◆ **EXERCISE GOAL**: Your result should be the lines holding the word "unstrained", copied from the entries below.

◆ **PROVIDED INFORMATION**:
%%
Computed values

When Hf(W) in alpha-tungsten trioxide (P4/nmm) (x_Hf = 12.5%) is calculated with HSE06 hybrid DFT, the calculated gap between filled and empty levels is 0.000 eV. When neutral V(F) (2-fold site) in silver nickel gallium fluoride AgNi2GaF8 (Cmmm) (simulation box of 24 atoms) is calculated with HSE06 hybrid DFT, the calculated gap between filled and empty levels is 1.031 eV, the net spin moment of the cell is 7 μB and the largest spin moment on one atom is 1.811 μB. We ran HSE06 hybrid DFT on Pb(Tl) in cesium thallium vanadium selenide Cs2TlVSe4 (I-42m) (on 1 of 4 sublattice sites) and found that its calculated gap between filled and empty levels is 1.020 eV, its net spin moment of the cell is 1 μB and its largest spin moment on one atom is 0.866 μB. When neutral C(Ge) (site 2 of 7) in Ge7C (Imm2) (simulation box of 32 atoms) is calculated with GFN1-xTB (tight binding), the calculated gap between filled and empty levels is 0.000 eV. When silver thioarsenate (Ag3AsS4) (Pmn2_1) is calculated with HSE06 hybrid DFT, the calculated gap between filled and empty levels is 1.603 eV. We ran r2SCAN meta-GGA on the strontium zinc bismuth antimonide SrZnBiSb (C2/m) and found that its calculated gap between filled and empty levels is 0.000 eV. When Cr(Zn) in trirutile zinc tantalate (on 1 of 4 sublattice sites) is calculated with DFT (PBEsol), the calculated gap between filled and empty levels is 0.000 eV. We ran HSE06 hybrid DFT on the tungsten thallium silicide W9Tl2Si16 (P1) (small pair separation) and found that its calculated gap between filled and empty levels is 0.000 eV.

We ran r2SCAN+U+rVV10 on Ca2NiO3Br [P4/nmm] and found that its sunlight absorbed by an opaque piece is 81 %, its daylight through a 10 nm film is 86 %, its width of hyperbolic range is 0.00 eV and its mean interband ε2 from 800 to 2500 nm is 5.9.
We ran r2SCAN on Au8InGe2 [C2/m] and found that its mean Bader charge (Au) is -0.23 e, its mean Bader charge (In) is 0.92 e and its mean Bader charge (Ge) is 0.44 e.
We ran r2SCAN on K3Ag4F12 [Im-3] and found that its mean Bader charge (K) is 0.91 e, its mean Bader charge (Ag) is 1.33 e and its mean Bader charge (F) is -0.67 e.
We ran r2SCAN+U shifted to the HSE06 gap on Na2Co2MnO6 [C2/m] and found that its refractive index at long wavelengths is 2.17, its electronic permittivity is 4.73, its refractive index at 589 nm is 2.27, its birefringence at long wavelengths is 0.298, its birefringence at 589 nm is 0.346 and its Abbe number is 16.
When MgCo6SbAs3 [P-6m2] is calculated with r2SCAN, the mean Bader charge (Mg) is 1.66 e, the mean Bader charge (Co) is 0.05 e, the mean Bader charge (Sb) is -0.02 e and the mean Bader charge (As) is -0.64 e.
When K3Na2LiTeO6 [Cc] is calculated with r2SCAN, the distance to the next valence band is 0.00 eV.
We ran r2SCAN+rVV10 on Bi4As3 [R-3m] and found that its mean Bader charge (Bi) is 0.41 e and its mean Bader charge (As) is -0.55 e.
We ran r2SCAN on WMnPd6 [P4/mmm] and found that its field gradient Vzz (W) is 4.10 ×10²¹ V/m², its field gradient's asymmetry (W) is 0.00, its field gradient Vzz (Mn) is 1.10 ×10²¹ V/m², its field gradient's asymmetry (Mn) is 0.00, its quadrupole coupling size (Mn) is 8.77 MHz and its highest NQR line (Mn) is 2.63 MHz.
We ran r2SCAN on Mg2Cu2AgZn5 [P4/mbm] and found that its colour CIELAB (L*) is 92, its colour CIELAB (a*) is -2, its colour CIELAB (b*) is 4 and its colour CIELAB (C*) is 4.
We ran r2SCAN on La2IrAgAl [P21/m] and found that its elastic constant (C44) is 8.8 GPa, its elastic constant (C55) is 29.2 GPa, its elastic constant (C66) is 24.0 GPa, its elastic constant (C15) is 2.1 GPa, its elastic constant (C25) is 5.2 GPa and its elastic constant (C35) is 3.5 GPa.
When Sr2BiInS5 [Cmc21] is calculated with r2SCAN+rVV10 shifted to the HSE06 gap, the refractive index at 589 nm (along a) is 2.83, the refractive index at 589 nm (along b) is 2.71 and the refractive index at 589 nm (along c) is 2.78.
When Mg2Ag6Zn3 [C2/m] is calculated with r2SCAN, the states at the Fermi level per eV per atom of its element (Ag 4d) is 0.034 and the states at the Fermi level per eV per atom of its element (Zn 3d) is 0.005.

Calculations on AlC2Mn4Sn [P-6m2] with DFT-PBEsol (remark: not the ground state) yield a net spin moment of 0.88 μB per atom.
With TM, we obtain for a (001)-oriented slab of CoHf2Ni6 (thickness t ≈ 12 Å (ordered-cell indices)) a net spin moment of 0.18 μB per atom.
With DFT (LDA), we obtain for the (010) surface of Zr2VN3 [Immm] (8.9 Å film) a net spin moment of 0.00 μB per atom.
With DFT-HSE06, we obtain for CoPd4Al5 [P4/mmm] a net spin moment of 0.15 μB per atom.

Computed values

Crystal & Symmetry & System & Theory & Remark & Result \\
\hline
ordered Mg0.75Zn0.25O & P-6m2 & -0.75% (0001) biaxial strain & DFT-HSE06 & - & theoretical min. direct gap 4.407 eV \\
Sr4PbTeSe4 & I4/m & - & DFT-HSE06 & - & theoretical energy gap 2.32 eV \\
Mo2WRu3Ni6 & C2/m & - & PET-OMat-S (machine-learned potential) & without LO-TO splitting & highest optical phonon frequency at Γ 247 cm⁻¹ \\
LiTlI2 & Cmcm & - & DFT-PBEsol & - & theoretical energy gap 2.70 eV \\
SrHgSi & P63/mmc & - & DFT-r2SCAN & without LO-TO splitting & highest optical phonon frequency at Γ 260 cm⁻¹ \\
Li2BeSi & F-43m & - & DFT-PBEsol & - & softest optical mode frequency at q = 0 (negative if unstable) 340.1 cm⁻¹; extraordinary minus ordinary refractive index 0.000 \\
B6P2AsSb3 & P3m1 & -1.6% (10-10) biaxial strain & DFT-HSE06 & - & theoretical min. direct gap 1.022 eV; strain energy Es 8.553 meV atom⁻¹; half-trace of the in-plane stress tensor (compression negative) -5.924 GPa \\
AuInGa2 & P4/mmm & - & DFT-r2SCAN & - & theoretical energy gap 0.00 eV \\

Simulation summary

[r²SCAN + transition-state theory with r²SCAN vibrations] Al5W [P6322], 0.2 at% Al above stoichiometry (remark: this method missed its lab check on diffusion in compounds; a lower path may exist): Arrhenius activation energy at 300 °C of the net-transport (not tracer) diffusivity of whole formula units (in the basal plane) = 5.17 eV, log10 of the net-transport (not tracer) diffusivity of whole formula units in cm²/s at 100 °C (in the basal plane) = -71.2, log10 of the net-transport (not tracer) diffusivity of whole formula units in cm²/s at 300 °C (in the basal plane) = -46.8, log10 of the net-transport (not tracer) diffusivity of whole formula units in cm²/s at 400 °C (in the basal plane) = -40.1, prefactor of the net-transport (not tracer) diffusivity of whole formula units (in the basal plane) = 0.04 cm²/s, activation volume of the net-transport (not tracer) diffusivity of whole formula units (in the basal plane) = 1.07 atomic volumes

1. Ca3Au2Sn4 (C2/m): DFT (r2SCAN) plasma energy ħω_p 3.66 eV, root mean square (RMS) electron velocity on the Fermi surface 6.04 ×10⁵ m/s, resistivity–mean free path product (ρλ) 23.7 ×10⁻¹⁶ Ω m², lowest plasma frequency ω_p 2.91 eV, maximum plasma frequency 4.03 eV, figure of merit ρλ along the optimal transport axis 19.9 ×10⁻¹⁶ Ω m²
2. CuGa5O8 (F-43m): DFT (r2SCAN) plasma energy ħω_p 1.29 eV, root mean square (RMS) electron velocity on the Fermi surface 1.70 ×10⁵ m/s, resistivity–mean free path product (ρλ) 118 ×10⁻¹⁶ Ω m²
3. CaFeZr2N4 (Cmcm): DFT (r2SCAN) plasma energy ħω_p 1.92 eV, root mean square (RMS) electron velocity on the Fermi surface 2.53 ×10⁵ m/s, resistivity–mean free path product (ρλ) 36.4 ×10⁻¹⁶ Ω m², lowest plasma frequency ω_p 1.36 eV, maximum plasma frequency 2.41 eV, figure of merit ρλ along the optimal transport axis 26.4 ×10⁻¹⁶ Ω m²
4. Ca2NiCu (R3m): r2SCAN+rVV10 plasma energy ħω_p 4.39 eV, root mean square (RMS) electron velocity on the Fermi surface 5.39 ×10⁵ m/s, resistivity–mean free path product (ρλ) 14.5 ×10⁻¹⁶ Ω m², lowest plasma frequency ω_p 4.27 eV, maximum plasma frequency 4.45 eV, figure of merit ρλ along the optimal transport axis 13.3 ×10⁻¹⁶ Ω m²
5. SrPd2Zn4 (P42/mnm): DFT (r2SCAN) plasma energy ħω_p 5.76 eV, root mean square (RMS) electron velocity on the Fermi surface 8.63 ×10⁵ m/s, resistivity–mean free path product (ρλ) 13.4 ×10⁻¹⁶ Ω m², lowest plasma frequency ω_p 5.08 eV, maximum plasma frequency 6.92 eV, figure of merit ρλ along the optimal transport axis 9.36 ×10⁻¹⁶ Ω m²
6. La2Ni4SnSb3 (P-4m2): DFT (r2SCAN) plasma energy ħω_p 3.97 eV, root mean square (RMS) electron velocity on the Fermi surface 4.78 ×10⁵ m/s, resistivity–mean free path product (ρλ) 15.7 ×10⁻¹⁶ Ω m², lowest plasma frequency ω_p 3.19 eV, maximum plasma frequency 4.30 eV, figure of merit ρλ along the optimal transport axis 13.4 ×10⁻¹⁶ Ω m²
7. Co5Cu (Amm2): DFT (r2SCAN) plasma energy ħω_p 6.52 eV, root mean square (RMS) electron velocity on the Fermi surface 5.20 ×10⁵ m/s, resistivity–mean free path product (ρλ) 8.54 ×10⁻¹⁶ Ω m², lowest plasma frequency ω_p 6.22 eV, maximum plasma frequency 7.00 eV, figure of merit ρλ along the optimal transport axis 6.95 ×10⁻¹⁶ Ω m²
8. La2Mg12Pt7 (P-6): DFT (r2SCAN) plasma energy ħω_p 3.64 eV, root mean square (RMS) electron velocity on the Fermi surface 4.95 ×10⁵ m/s, resistivity–mean free path product (ρλ) 20.1 ×10⁻¹⁶ Ω m², lowest plasma frequency ω_p 3.40 eV, maximum plasma frequency 4.06 eV, figure of merit ρλ along the optimal transport axis 15.3 ×10⁻¹⁶ Ω m²
9. Hf2Pd9Sb (P4/mmm): DFT (r2SCAN) plasma energy ħω_p 2.51 eV, root mean square (RMS) electron velocity on the Fermi surface 3.69 ×10⁵ m/s, resistivity–mean free path product (ρλ) 31.4 ×10⁻¹⁶ Ω m², lowest plasma frequency ω_p 1.72 eV, maximum plasma frequency 2.82 eV, figure of merit ρλ along the optimal transport axis 24.8 ×10⁻¹⁶ Ω m²
10. SrMg4Sn3 (P4/mmm): DFT (r2SCAN) plasma energy ħω_p 1.41 eV, root mean square (RMS) electron velocity on the Fermi surface 4.31 ×10⁵ m/s, resistivity–mean free path product (ρλ) 111 ×10⁻¹⁶ Ω m², lowest plasma frequency ω_p 1.36 eV, maximum plasma frequency 1.44 eV, figure of merit ρλ along the optimal transport axis 107 ×10⁻¹⁶ Ω m²
11. Mg2HfTa3N6 (C2/m): DFT (r2SCAN) plasma energy ħω_p 3.81 eV, root mean square (RMS) electron velocity on the Fermi surface 4.74 ×10⁵ m/s, resistivity–mean free path product (ρλ) 17.6 ×10⁻¹⁶ Ω m², lowest plasma frequency ω_p 2.64 eV, maximum plasma frequency 4.67 eV, figure of merit ρλ along the optimal transport axis 12.4 ×10⁻¹⁶ Ω m²
12. Sc3AgN (I4/mcm): DFT (r2SCAN) plasma energy ħω_p 2.64 eV, root mean square (RMS) electron velocity on the Fermi surface 2.38 ×10⁵ m/s, resistivity–mean free path product (ρλ) 19.2 ×10⁻¹⁶ Ω m², lowest plasma frequency ω_p 2.49 eV, maximum plasma frequency 2.91 eV, figure of merit ρλ along the optimal transport axis 15.5 ×10⁻¹⁶ Ω m²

| Compound | Symmetry | System | Method | Remark | Calculated direct band gap [eV] | measured |
|---|---|---|---|---|---|---|
| monoclinic Sc<sub>3</sub>YAl<sub>2</sub>N<sub>6</sub> | Cm | - | PBE | - | 2.683 | - |
| trigonal Li<sub>2</sub>Ba<sub>2</sub>Mg<sub>2</sub>O<sub>5</sub> | P-3m1 | - | HSE06@PBE | - | 3.555 | - |
| cubic Li<sub>2</sub>NaAs | Fm-3m | - | LDA | - | 1.812 | - |
| monoclinic Li<sub>4</sub>MgZnSiGeO<sub>8</sub> | Pm | at 6 GPa | r2SCAN+D3(BJ) | - | 4.983 | - |
| WSSe | R3m | - | LDA | - | 1.884 | WSSe (alloy, P63/mmc): optical gap 1.77 eV (1 layer, micro-photoluminescence peak) |
| orthorhombic titanium orthosilicate | F222 | - | HSE06 | - | 5.340 | - |
| rhombohedral Sn<sub>4</sub>GeSeTe<sub>4</sub> | R3m | - | PBEsol | - | 0.188 | - |
| β-Ge3N4 | P63/m | +3% biaxial strain in the (0001) plane, other dimensions held | HSE06@PBE | - | 2.729 | - |
| tetragonal MgLaLuO<sub>4</sub> | I4mm | at 4.5 GPa | PBE | - | 3.027 | - |
| rhombohedral Sc<sub>2</sub>In<sub>2</sub>AlN<sub>5</sub> | R3m | +2.4% biaxial strain in the (0001) plane | PBE | - | 1.485 | - |
| orthorhombic sodium aurate | Cmcm | - | HSE06@PBE | - | 3.507 | - |
| ceria (CeO2) | Fm-3m | +1.5% uniaxial strain along [111] | HSE06 | - | 3.571 | unstrained CeO2 (fluorite, Fm-3m): smallest direct gap 3.37 eV (powder, diffuse reflectance) |
| tetragonal MgSn<sub>5</sub>O<sub>6</sub> | P4mm | - | HSE03 | - | 1.973 | - |
| tetragonal Sr<sub>2</sub>ZrHfO<sub>6</sub> | P4/mmm | - | PBE | - | 3.726 | - |
| LaNbO4 | P-4m2 | on the lattice of YNbO4 | PBE | - | 1.530 | LaNbO4 (C2/c): optical gap 4.35 eV (from a fit that allows for excitons, at an unstated temperature, by diffuse reflectance, on a powder) |
| monoclinic Al<sub>6</sub>AsP<sub>2</sub>Sb<sub>3</sub> | Cm | -0.8% uniaxial strain along [001] | PBE+D3(BJ) | - | 0.365 | - |
| trigonal elemental selenium | P3<sub>2</sub>21 | +1.6% uniaxial strain along [11-20] | GLLB-SC | - | 1.040 | unstrained Se (P3221): smallest direct gap 1.95 eV (at an unstated temperature) |
| orthorhombic HfSnO<sub>4</sub> | Cmmm | +1.2% uniaxial strain along [100] | GW (G0W0 from PBEsol) | - | 3.885 | - |
| anatase-type zirconium oxide | - | - | HSE06@PBE | - | 6.093 | ZrO2 (monoclinic, P21/c): smallest direct gap 5.3 eV (electron energy loss spectroscopy) |
| hexagonal MoSeTe | P-6m2 | -1.5% biaxial strain in the (0001) plane | HSE06@PBE | - | 1.171 | - |
| monoclinic GeCSi<sub>10</sub> | Cm | - | LDA | doubtful: the gap is so narrow that the bands may be crossed or inverted | 0.089 | - |
| monoclinic La<sub>2</sub>YLuO<sub>6</sub> | Pm | -3.6% uniaxial strain along [010] | HSE06@PBE | - | 5.807 | - |
| hexagonal W<sub>3</sub>MoTe<sub>8</sub> | P-6m2 | - | PBE0@PBE | - | 1.982 | - |
| tetragonal Sr<sub>2</sub>TiSnO<sub>6</sub> | I4/m | at 8 GPa | HSE06 | - | 4.858 | - |
| trigonal GaAlAs<sub>2</sub> | P3m1 | -2% biaxial strain in the (0001) plane | HSE06@PBE | - | 1.641 | - |
| Li5AgCl6 | P-3m1 | -4.5% uniaxial strain along [1-100], other dimensions held | PBE | - | 3.547 | - |
| trigonal Ga<sub>2</sub>AlP<sub>3</sub> | P3m1 | +1.2% uniaxial strain along [1-100] | GW (G0W0 from PBE) | - | 2.647 | - |
| rhombohedral magnesium silicon nitride | R3m | - | r2SCAN | - | 2.139 | MgSiN2 (Pna21): smallest direct gap 6.35 eV (film, optical transmittance) |
| orthorhombic BC<sub>2</sub>N | Pmm2 | - | PBE | - | 1.891 | - |
| monoclinic Ga<sub>2</sub>Al<sub>2</sub>P<sub>3</sub>As | Pm | - | HSE06@PBE | - | 2.099 | - |
| tetragonal SnGeO<sub>2</sub> | P4/nmm | - | LDA | - | 0.808 | - |
| SnCSi2O8 | Cmmm | - | HSEsol | - | 3.609 | - |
At the DFT (r2SCAN) level, La3Rh4Sb4 (space group No. 71) shows a (ρλ)_max (worst transport axis) of 44.1 ×10⁻¹⁶ Ω m².

At the DFT (r2SCAN) level, Ca3Pt8Ga (space group No. 160) shows a 5d orbital population per Pt atom (occupied states) of 9.1, a Pt 5d-band center vs. EF (occupied states) of -3.34 eV, a 4s orbital population per Ga atom (occupied states) of 1.6, a Ga 4s-band center vs. EF (occupied states) of -5.57 eV, a 4p orbital population per Ga atom (occupied states) of 2.0 and a Ga 4p-band center vs. EF (occupied states) of -3.91 eV.

According to hybrid DFT (HSE06), C15H17ClCuN2O2 (space group No. 2) has a magnitude of the largest Cu magnetic moment within atomic spheres of 0.69 μB.

At the DFT (r2SCAN) level, Ca2MgScSe4 (space group P2/m) shows a Bader volume averaged over Ca sites of 13.6 Å^3, a Bader volume averaged over Mg sites of 6.2 Å^3, a Bader volume averaged over Sc sites of 11.8 Å^3 and a Bader volume averaged over Se sites of 34.7 Å^3.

DFT results

1. MnFe3C4 (manganese iron carbide) (space group Pmm2): GGA-PBEsol density of electronic states g(E) within roughly 0.2 eV on either side of the Fermi level 0.595 states/eV per atom
2. HfFeRhAl intermetallic (space group F-43m): DFT-LDA cell volume per atom 13.8 Å³/atom
3. InGa2 intermetallic (space group I4/mmm), +3% uniaxial strain parallel to [100]: HSEsol calculated band gap Eg 0.00 eV
4. Hf5ZrSe3 (hafnium zirconium selenide) (space group R3), lattice parameters set to Hf5ZrS3 values: MACE-MPA-0 (machine-learned potential) elastic stiffness constant C44 107.9 GPa, isotropic Poisson ratio (VRH) 0.348, longitudinal wave speed cL in a polycrystal 5.290 km s⁻¹, polycrystalline transverse sound velocity 2.551 km s⁻¹, elastic Debye temperature θD 318.5 K
5. Sc4RhAu2Ga intermetallic (space group R-3m): r²SCAN unit-cell edge length a 4.732 angstrom, c 23.07 angstrom, calculated density 8.312 g cm⁻³, mean NN distance 2.828 angstrom, shortest center-to-vertex distance in the Au coordination polyhedron 2.826 angstrom, distance from Au to its farthest first-shell neighbor 3.414 angstrom
6. Ca2CdPSb (space group Cmc2_1), +0.5% uniaxial strain parallel to [100]: GGA-PBEsol electron band mass 0.17 m0
7. lithium nitride (Li3N) (space group P6/mmm), +2% biaxial strain parallel to (0001): AM05 (remark: doubtful) static dielectric constant ε0 11.9 [expt.: unstrained Li3N (P6/mmm): static permittivity = 6 (along c, infrared reflectivity)]
8. Fe3NiSi4 (space group R3), at 5 GPa: GAM cell volume per atom 10.3 Å³/atom
9. β-tin selenide (space group Cmcm), P = 0.5 GPa: r²SCAN+rVV10 cell volume per atom 26.1 Å³/atom [expt.: SnSe (Fm-3m) at ambient pressure: volume = 27.27 Å³/atom (diffraction)]
10. YLuC3N6 (space group Cm), lattice parameters set to YScC3N6 values: r²SCAN mean NN distance 1.411 angstrom, average distance from the Lu site to its 7 nearest neighbors 2.350 angstrom
11. Ti5NbIr6 intermetallic (space group Immm): BEEF-vdW cell volume per atom 15.3 Å³/atom
12. Au4Ni3 intermetallic (space group Cm): optB88-vdW (remark: doubtful: it includes the strain energy of another functional's geometry) heat of formation 0.20 eV per atom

{"formula": "cyclo[C(C(C)(CH3))CHCHC(CH2)CHCH]* + O* → cyclo[C(C(C)(CH3))CHCC(CH2)CHCH]* + OH* on Ru(0001)", "xc": "rev-vdW-DF2", "remark": "this method missed its lab check", "activation barrier from the separately adsorbed reactants [eV]": 1.80}
{"formula": "elementary step *Al(CH3)2 + *MoF5 → *Al(CH3)2F + *MoF4 on the Mo(110) surface", "xc": "RPBE//rev-vdW-DF2", "remark": "only an estimate, as no saddle converged", "activation barrier from the separately adsorbed reactants [eV]": 0.23}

yttrium ruthenium germanide (Y3Ru2Ge4) (C2/m), (010) facet, film 4.3 angstroms in thickness / GGA-PBEsol / surface energy σ: 1.60 J/m²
%%
◆ **PROBLEM SOLUTION**:
| ceria (CeO2) | Fm-3m | +1.5% uniaxial strain along [111] | HSE06 | - | 3.571 | unstrained CeO2 (fluorite, Fm-3m): smallest direct gap 3.37 eV (powder, diffuse reflectance) |
| trigonal elemental selenium | P3<sub>2</sub>21 | +1.6% uniaxial strain along [11-20] | GLLB-SC | - | 1.040 | unstrained Se (P3221): smallest direct gap 1.95 eV (at an unstated temperature) |
7. lithium nitride (Li3N) (space group P6/mmm), +2% biaxial strain parallel to (0001): AM05 (remark: doubtful) static dielectric constant ε0 11.9 [expt.: unstrained Li3N (P6/mmm): static permittivity = 6 (along c, infrared reflectivity)]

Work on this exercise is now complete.